Original story: El Mundo (by F. D. G.)

Translation: Carmel Drake

Setback For Sareb: Suspension Of “In Tempo” Foreclosure

24 October 2016 – El Mundo

The soap opera involving In Tempo, the tallest residential building in Spain, continues. And the latest episode represents a real setback for Sareb, the main creditor of Olga Urbana, the company that went bankrupt after constructing the famous skyscraper in Benidorm.

Commercial Court number 1 in Alicante, which is handling Olga Urbana’s bankruptcy, has suspended the foreclosure of the property, which, in theory, was going to be awarded to Sareb, after it submitted the only and highest bid, amounting to €58.5 million. The judge has ruled in favour of the appeals submitted by Olga Urbana’s smaller creditors against the aspirations of the bad bank, which had been hoping to take over the building after it spent the summer contending that it had submitted the only official bid.

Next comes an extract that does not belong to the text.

320, 570, 840, 4320], "gas's_bonds_Å": [0.743], "nearest_contacts_Å": "H···H 1.50, H···H 1.98, H···H 2.00, H···H 2.07, H···C 2.10, H···Si 2.51", "gas's_Bader_charge": -0.04, "from_its_centre_to_the_untouched_film's_nearest_atom_Å": 1.54, "film's_largest_move_Å": "H 0.38", "film's_strain_energy_eV": 0.24, "film's_bonds_changed": "none", "gas's_atoms_from_its_centre_Å": "H -0.37 0.00 0.03; H 0.37 0.00 -0.03", "film's_atoms_within_4_Å_of_that_centre": "H 1.79 -0.02 -0.51; H 0.52 0.90 1.75; H 0.26 -0.79 -1.95; H -1.49 -0.65 -1.47; C -2.21 -0.76 -0.65; Si -1.67 -2.07 0.61; H -0.10 -1.36 2.46; Si -2.73 0.92 0.11; Si 2.84 0.69 0.23; Si -0.47 1.89 2.20; H 0.33 -2.94 -0.49; C -1.66 2.45 0.83; C -1.14 -1.67 2.36; C 0.82 -0.85 -2.89; H -1.33 2.30 -1.87; H 1.87 -0.66 -2.64; H 2.43 -1.08 2.04; C -0.69 -3.33 -0.38; H 2.33 0.57 2.51; C 2.97 -0.14 1.96; H 1.94 2.60 1.58; C 2.58 2.48 0.70; Si -2.26 -0.23 2.89; Si -1.49 3.36 -0.82; H 2.20 3.10 -0.11; C -3.47 0.43 1.67; H 0.21 1.83 -3.42"}}, "barrier_to_diffusion_eV": {"r²SCAN+rVV10": 0.87, "rev-vdW-DF2": 0.9, "PBE0-D3(BJ)": 0.76, "r²SCAN": 0.85}, "the_step_across_that_top_in_r²SCAN+rVV10": {"gas's_move_Å": 4.4, "film's_largest_move_Å": 0.3, "smallest_ring_found_that_the_gas_passes_through": "Si₁₂C₁₂", "top_above_the_minima_on_its_two_sides,_at_the_relaxations'_settings_eV": [0.64, 0.87]}}, "cell 3": {"search": "The potential tried 71 windows and relaxed 28 hops among 27 sites, in 19,923 force calls. The path repeats after 11.3 Å. DFT was run at 1 of its 4 tops, and at 2 of rival paths.", "highest_top": {"energy_above_the_free_gas_eV": {"r²SCAN+rVV10":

Nevertheless, according to the ruling dated 13 October, the magistrate considers that In Tempo cannot be awarded until the bankruptcy incidents that are affecting the process have been resolved. As soon as firm rulings have been issued regarding these incidents, the foreclosure will be approved, but not before. This represents a serious setback for Sareb: it had planned to foreclose the 190m tall building and then resell it,  whereby recovering some or all of its debt, which amounts to €108 million in total.

The bad bank will now have to wait until the bankruptcy incidents have been legally resolved. The claims have been filed by Olga Urbana’s small creditors, who consider that the liquidation plan would be harmful for them, given that, in their opinion, they would not recover any of their debt; these companies maintain that Sareb should not hold preferential creditor status, which gives it the right to recover its debt first.

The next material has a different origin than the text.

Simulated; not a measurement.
{"formula": "ZnSnBi2", "space_group": "I-42d", "property": "surface energy and work function", "of": {"face": "(1 0 1)", "termination": "half a plane of Bi, with Zn at 0.72 Å beneath it as cut"}, "method": {"name": "r²SCAN+rVV10 on a slab", "program": "dft", "known_error": "In our r²SCAN tests, work functions were 0.2 eV too low on average and up to 0.7 (37 faces of 16 crystals), and five elements' mean surface energies within 21% of measurement; compounds' are untested."}, "notes": ["The surface stress is rough: in our test on one face of a metal, it went from 0.8 to 1.9 N/m with the mesh and the thickness.", "The cut leaves half of one plane on each side, and a face that ends in a whole plane can have very different values.", "The cut breaks 6.4 Zn–Bi (2.71 Å) and 2.1 Sn–Bi (2.92 Å) bonds per nm², for the two new faces together.", "The slab is bare and stoichiometric. A learned potential (PET-OMat) chose its cut and starting positions, from which r²SCAN+rVV10 relaxed it. A reconstruction may have been missed, and no other thickness was tried.", "The values leave out spin–orbit coupling."], "caution": "Some of these results are doubtful; see the notes after them.", "structure": {"cell": {"a": 6.465, "c": 13.042}, "sites": [["Zn", "4a", 0, 0, 0], ["Sn", "4b", 0, 0, 0.5], ["Bi", "8d", 0.2218, 0.25, 0.125]], "relaxed_in": "r²SCAN+rVV10", "starting_structure": "a calculated one from the Alexandria database", "slab": {"atoms": 48, "thickness_A": 17.4, "surface_cell": {"a": 6.47, "b": 14.56, "gamma": 90.0}}}, "values": {"surface_energy_J_per_m2": 0.57, "work_function_eV": 4.33, "tensile_surface_stress_averaged_over_directions_N_per_m": 1.0, "outer_atoms_move_out_from_slab_middle_A": {"Bi": -0.2}}, "ground_state": {"method": "r²SCAN+rVV10", "program": "dft", "energy_above_hull_meV_per_atom": 76, "magnetic_order": "none"}, "notes_on_the_results": {"notes": ["Relaxing moves Zn atoms by up to 1.1 Å, so the values are of a face that has rearranged, and may no longer end as it was cut.", "Another cut of this face gives 0.57 J/m², as the mean of its two sides.", "Another cut of this face gives 0.56 J/m², as the mean of its two sides.", "The remaining notes are on the crystal's structure and ground state.", "The ground state's bands, in r²SCAN+rVV10, touch or overlap only slightly, and that functional can close a real gap.", "Spin–orbit coupling takes the ground state's density of states at the Fermi level from 0.05 to 0.12 per eV per atom."]}, "run_times": {"this_property": ["The learned potential PET-OMat, first guess at the structure, which DFT may not use (8 atoms): 8 s on 4 vCPUs (Intel Xeon).", "The learned potential PET-OMat, screening and relaxations of candidate slabs, 4 runs (at most 112 atoms): from 31 s (1 face) to 4.1 min (13 faces) on 16 vCPUs, summing to 6.7 min.", "r²SCAN+rVV10 relaxation in a fixed cell, 5 runs (cell with vacuum): from 66 s (16 atoms, 36 k-points, 6 steps) to 6.2 min (48 atoms, 18 k-points, 7 steps) on 16 vCPUs, summing to 12 min.", "r²SCAN+rVV10 relaxation in a fixed cell, 2 runs (cell with vacuum): 7 s (32 atoms, 16 k-points, 7 steps) and 8 s (48 atoms, 15 k-points, 6 steps) on one H100 GPU.", "r²SCAN+rVV10 single point, 3 runs: from 48 s (8 atoms, 735 k-points) to 3.6 min (24 atoms, 49 k-points, cell with vacuum) on 4 vCPUs, summing to 7.5 min.", "r²SCAN+rVV10 single point, 11 runs: from 31 s (16 atoms, 360 k-points) to 3.5 min (48 atoms, 35 k-points, cell with vacuum) on 16 vCPUs, summing to 20 min.", "r²SCAN+rVV10 single point with band energies, 2 runs (32 atoms, bands at 14 k-points, cell with vacuum): 1.9 min (45 k-points) and 3.0 min (36 k-points) on 16 vCPUs (Intel Xeon).", "Together these used 12 vCPU-hours and 16 s of an H100.", "These runs were for 7 cuts of its faces together."]}}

According to these creditors (which include the construction company Kono, the arquitect Robert Pérez Guerras and the former administrator of Olga Urbana, Isidre Boronat), Sareb was an administrator of Olga Urbana and therefore, is responsible for the creditor bankruptcy of the company, which went bust at the end of 2014 with liabilities amounting to €137 million.

The creditors argue that the bad bank should be the last party to recover its money (…). In this way, the small creditors would recover their money before Sareb.

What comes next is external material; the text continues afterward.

stops at a charge of −4, though the defect may have room for more electrons. So a level may be missing where the Fermi level is high.", "In the study in r²SCAN, the last electron at a charge of −4 is bound hardly more deeply, if at all, than one that traps itself in the perfect crystal, which gains perhaps 0.17 eV with its self-interaction avoided. So it may belong or pass to the host, and that charge may not be stable. In our tests on nine oxides of Zn, Cd or main-group metals, DD-RSH-CAM's gap was always wider than the measured one, by 0.7 eV on average. So this gap may be too wide, and levels may lie nearer one edge or both than is given."]}, "run_times": ["HSE06 single point, with a search for lower states, in our DFT code, 2 runs (80 to 81 atoms): 100 to 199 s each on 8 vCPUs (AMD EPYC).", "HSE06 relaxation, with a search for lower states, in our DFT code, 9 runs (80 to 81 atoms): 94 to 1,089 s each on 8 vCPUs (AMD EPYC, Intel Xeon).", "HSE06 band edges of the host in our DFT code (10 atoms): 11 s on 16 vCPUs (AMD EPYC).", "HSE06 relaxation, with a search for lower states, in our DFT code, 2 runs (81 atoms): 15 to 18 s each on one H200.", "DD-RSH-CAM single point, with a search for lower states, in our DFT code, 2 runs (80 to 81 atoms): 254 to 333 s each on 8 vCPUs (AMD EPYC, Intel Xeon).", "DD-RSH-CAM relaxation, with a search for lower states, in our DFT code, 7 runs (80 to 81 atoms): 207 to 2,145 s each on 8 vCPUs (AMD EPYC, Intel Xeon).", "DD-RSH-CAM band edges of the host in our DFT code (10 atoms): 16 s on 16 vCPUs (AMD EPYC).", "DD-RSH-CAM relaxation, with a search for lower states, in our DFT code, 4 runs (81 atoms): 23 to 46 s each on one H200.", "HSE06 single point of a reference in our DFT code (1 atoms): 17 s on 8 vCPUs (AMD EPYC).", "r²SCAN single point, with a search for lower states, in our DFT code, 6 runs (80 to 81 atoms): 32 to 51 s each on 8 vCPUs (AMD EPYC).", "r²SCAN single point of a reference in our DFT code (1 atoms): 3 s on 8 vCPUs (AMD EPYC).", "G₀W₀ of the host in our DFT code (10 atoms): 15 s on 16 vCPUs (AMD EPYC).", "G₀W₀ of a doped supercell in our DFT code, 4 runs (81 atoms): 45 to 623 s each on 16 vCPUs (AMD EPYC, Intel Xeon)."]}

Given that this question has not been decided yet, the judge handling the bankruptcy has opted to wait for clarification as to whether Sareb is a preferential creditor or not, because a premature foreclosure could affect the interests of the other creditors. Meanwhile, Sareb maintains that the foreclosure of the building, which has been valued at €90 million, forms part of the liquidation plan, and would not be harmful to the other creditors.

Original story: El Mundo (by F. D. G.)

Translation: Carmel Drake

Sareb Will Take Ownership Of The ‘In Tempo’ Skyscraper In Benidorm

25 August 2016 – El Economista

The In Tempo skyscraper in Benidorm is the tallest residential tower in Spain and the second tallest in Europe, however, it is proving difficult to find an investor willing to pay the asking price. The property is weighed down by debt amounting to €100 million, which is in the hands of Sareb, but is reportedly worth around €90 million.

According to the newspaper El Confidencial, none of the offers for the skyscraper, which has been on the market since the end of last year, have exceeded €60 million. For this reason, Sareb has not waived its right to submit a higher offer to take over the asset, in an operation that would form part of the liquidation process of its current owner and developer, the company Olga Urbana.

According to online media, the bad bank has confirmed this information, however, “they assure that they have not yet received the asset foreclosure notice from the judge”.

The 52-floor building, which is 189m tall and contains 300 apartments is a symbol of the real estate bubble. Once the judge has authorised the award of the asset to Sareb, the bad bank could begin a new sales process involving negotiations with the two funds that have already expressed interest in the property.

Although construction work is still underway and the degree of completion ranges between 83% and 97%, apartments in the skyscraper are being sold for between €190,990.80 and €1.6 million, according to the online portal Idealista.